December 5, 2017 2:15 PM, EST
New Jersey Congressman Endorses Federal Fuel Tax Increase
Vehicles travel up to an express toll on the New Jersey Turnpike Vehicles travel up to an express toll on the New Jersey Turnpike near Newark. (Doug Kerr/Flickr)

An increase in federal taxes on fuel would significantly help fund repairs for highway infrastructure along Interstate 95 in Newark, N.J., Rep. Donald Payne Jr. (D) said amid Congress’ consideration of tax reform legislation.

“Improving I-95 will boost the economy by shortening commutes, making cargo transport more efficient and improving highway safety,” Payne said Nov. 30, adding the I-95 stretch, or the Turnpike as it is known in the state, has been underfunded due to deficits in the Highway Trust Fund over the years.

The intricate network of ports, railways, highways and an international airport in the state’s largest city has not experienced significant upgrades in recent years, he said.


A report by the American Society of Civil Engineers found that one in 11 bridges in the Garden State are classified as structurally deficient, meaning they are deteriorating or severely damaged. The state is home to 6,657 bridges. Road congestion in cities such as Newark hinder freight mobility along key ports. The prominent Port Newark Container Terminal, located in that city, handles about 700,000 containers per year. The region also is home to the Port Elizabeth Terminal Corp.

In 2016, New Jersey residents acknowledged a need for repairing their infrastructure when they approved raising the state’s fuel taxes. The Garden State is among the two dozen states to recently raise fuel taxes in the absence of an increase at the federal level.

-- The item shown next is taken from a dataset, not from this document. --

At the HISS+SOC level, RbCsAg2Au2P2 (space group C2) (remark: doubtful: it includes the strain energy of another functional's geometry) shows an E_mix (ref. RbCsAu4P2 and RbCsAg4P2, both I-4m2) of -5.171 meV atom⁻¹.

“Republicans ran on a promise to rebuild America’s infrastructure, but the GOP tax scam working its way through Congress does nothing to fix the gas tax and rebuild transportation infrastructure. Raising the federal gas tax to reflect today’s economy is necessary to keep Americans safe and our economy competitive,” the congressman said.

Speaking to Transport Topics, Payne added, “America’s economy depends on reliable and safe transportation. Rather than attempting to dismantle American health care, Republicans in Congress should focus their efforts on rebuilding our nation’s roads and bridges.”

Prior to advancing their tax bill, senators rejected a motion that would have utilized repatriated revenue for infrastructure. Funding advocates called the rejection a missed opportunity to boost the Highway Trust Fund during the tax bill’s consideration. The Transportation Construction Coalition, which includes the American Road and Transportation Builders Association, encouraged industry players as well as infrastructure investment advocates to urge that lawmakers approve a long-term fix to the trust fund.

Payne’s support of this traditional source of funding for transportation projects put him in the company of a very small group of congressional lawmakers. Democratic Sen. Tom Carper of Delaware and Oregon’s Peter DeFazio and Earl Blumenauer, also Democrats, advocate for raising federal fuel taxes.


Blumenauer said it was a “tragic mistake” for the Trump administration to hold off proceeding with an infrastructure funding measure until tax reform is finalized. “We have an opportunity to come together to raise the fuel tax, index the fuel tax, and I hope replace it with a long-term solution that is sustainable,” Blumenauer told trucking executives in Florida on Oct. 23.

Earlier indications by the White House and Transportation Secretary Elaine Chao was that they would unveil an infrastructure funding proposal after tax policy is overhauled. Recent reports, however, have signaled President Donald Trump might turn his focus to health care after tax reform.

For more than two decades, the federal highway account has relied on a 24.4-cents-per-gallon diesel tax and a 18.4-cents-per-gallon gas tax. Advances in vehicle fuel efficiency and a rejection by millennials of traditional driving habits are contributing to the decline in fuel revenue for the trust fund.

When Trump campaigned for president, he pledged to deliver to Congress during his first 100 days in office a $1 trillion, 10-year infrastructure funding proposal. Brief details of the plan that were unveiled in the president’s fiscal 2018 budget request would ask for $200 billion in federal spending to drum up private sector investments of $800 billion.